BC students are affected by the growth policies of Boston in more immediate ways, as well. Over the course of the 20-year Menino administration, the arts community is just one of many Boston constituencies that has become disgruntled with the way the BRA has functioned. Along with other area universities, BC has faced difficulties in working with the BRA, which has typically been both opaque and reticent to approve new building projects.

For example, the recent effort to obtain approval from the BRA for the construction of a new dorm on the site of the current More Hall was fraught with political wrangling. Members of the Allston-Brighton community exerted their influence through their Boston City Council representative in order to delay the BRA’s approval of BC’s building plans until after the University agreed to an extensive benefits package for the community, despite the fact that the development is set to be on the University’s own land and is a fair distance from the affected community.

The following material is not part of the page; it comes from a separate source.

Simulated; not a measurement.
{"formula": "RbVO(SO4)2", "space_group": "P2_12_12_1", "property": "spin–orbit splittings at the band edges", "method": {"name": "r²SCAN with spin–orbit coupling", "program": "dft", "known_error": "In our tests on 11 semiconductors with no atom heavier than tellurium, r²SCAN's split-off energies were typically 5% under the measured ones (in Carrier and Wei, arXiv:cond-mat/0403409), while its gaps are usually too narrow, and its spin splittings have had only one test against measurement (Sakano et al., arXiv:1205.3005)."}, "notes": ["The bands, and so the gap, were made self-consistent with spin–orbit coupling, with no atom moved.", "Coordinates of k are in the reciprocal axes of the conventional cell.", "The remaining notes are on the crystal's structure and ground state.", "The gap in r²SCAN is typically 20 to 30% too narrow, by our tests."], "values": {"r²SCAN_gap_without_the_coupling_eV": 1.96, "r²SCAN_gap_with_the_coupling_eV": 1.96, "valence_top_at": "Γ", "conduction_bottom_at": "near k = (0, 0.33, 0)", "valence_spin_splitting_meV": 0, "valence_spin_splitting_coefficient_α_eV_Å": "under 0.05", "conduction_spin_splitting_meV": 0}, "structure": {"cell": {"a": 4.952, "b": 8.907, "c": 16.89}, "sites": [["Rb", "4a", 0.225, 0.0868, 0.0618], ["V", "4a", 0.2458, 0.1677, 0.3091], ["S", "4a", 0.2428, 0.3795, 0.5743], ["S", "4a", 0.2479, 0.7715, 0.3006], ["O", "4a", 0.0197, 0.1943, 0.2149], ["O", "4a", 0.0256, 0.9189, 0.8874], ["O", "4a", 0.0435, 0.3313, 0.7626], ["O", "4a", 0.0535, 0.5842, 0.1404], ["O", "4a", 0.2101, 0.2308, 0.8852], ["O", "4a", 0.2149, 0.5123, 0.012], ["O", "4a", 0.2428, 0.3325, 0.3394], ["O", "4a", 0.244, 0.0833, 0.762], ["O", "4a", 0.2427, 0.7764, 0.0542]], "relaxed_in": "r²SCAN", "starting_structure": "a calculated one from the Materials Cloud three-dimensional crystals database, as copied in the data set Massive Atomic Diversity"}, "ground_state": {"method": "r²SCAN", "program": "dft", "energy_above_hull_meV_per_atom": 0, "magnetic_order": "none"}, "notes_on_the_results": {"notes": ["Without the coupling, neither edge is a threefold level that lies clear of the other bands, so no split-off energy is given.", "Spins at the valence edge: the band's two branches lie within 1 meV of each other. Near Γ they have no splitting that is linear in k, or one with a coefficient under 0.05 eV Å. The fit gives about 0.007, which is too small to be resolved here.", "Spins at the conduction edge: the band's two branches lie within 1 meV of each other. The edge lies 0.118 Å⁻¹ from the zone-boundary point k = (0, 0.5, 0), where time reversal makes them meet, and 1.5 meV lower than the band there. That is more than the splitting, so the edge has been moved by something else, and no linear coefficient describes it."]}, "run_times": {"this_property": ["r²SCAN+SOC single point with band energies (52 atoms, 12 k-points, with a search for the band edges over many further k-points): 6.0 min on 16 vCPUs (AMD EPYC)."]}}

While campaigning for mayoral office, Walsh offered a new vision for development in Boston. He said that he planned to overhaul the BRA soon after entering office and replace it with a new, more transparent institution-what he called the Boston Economic Development Authority. This was a bold plan, given the vested interest in continuing business as usual. In the past few months, Walsh has hinted that he might not move so quickly to replace the BRA.

As he has just entered office and has experience working directly with the BRA as a representative of a buildings trade union, Walsh has an unprecedented opportunity to offer the Boston community a fresh commitment to independent development. The chance to reform such a powerful and wide-reaching government institution, one with a significant and immediate impact on the city of Boston and its surrounding environs, should not be wasted. If and when Walsh moves forward to reform the BRA, he should include those previously underrepresented parties who have significant stakes in construction, including university administrators and members of the local arts community.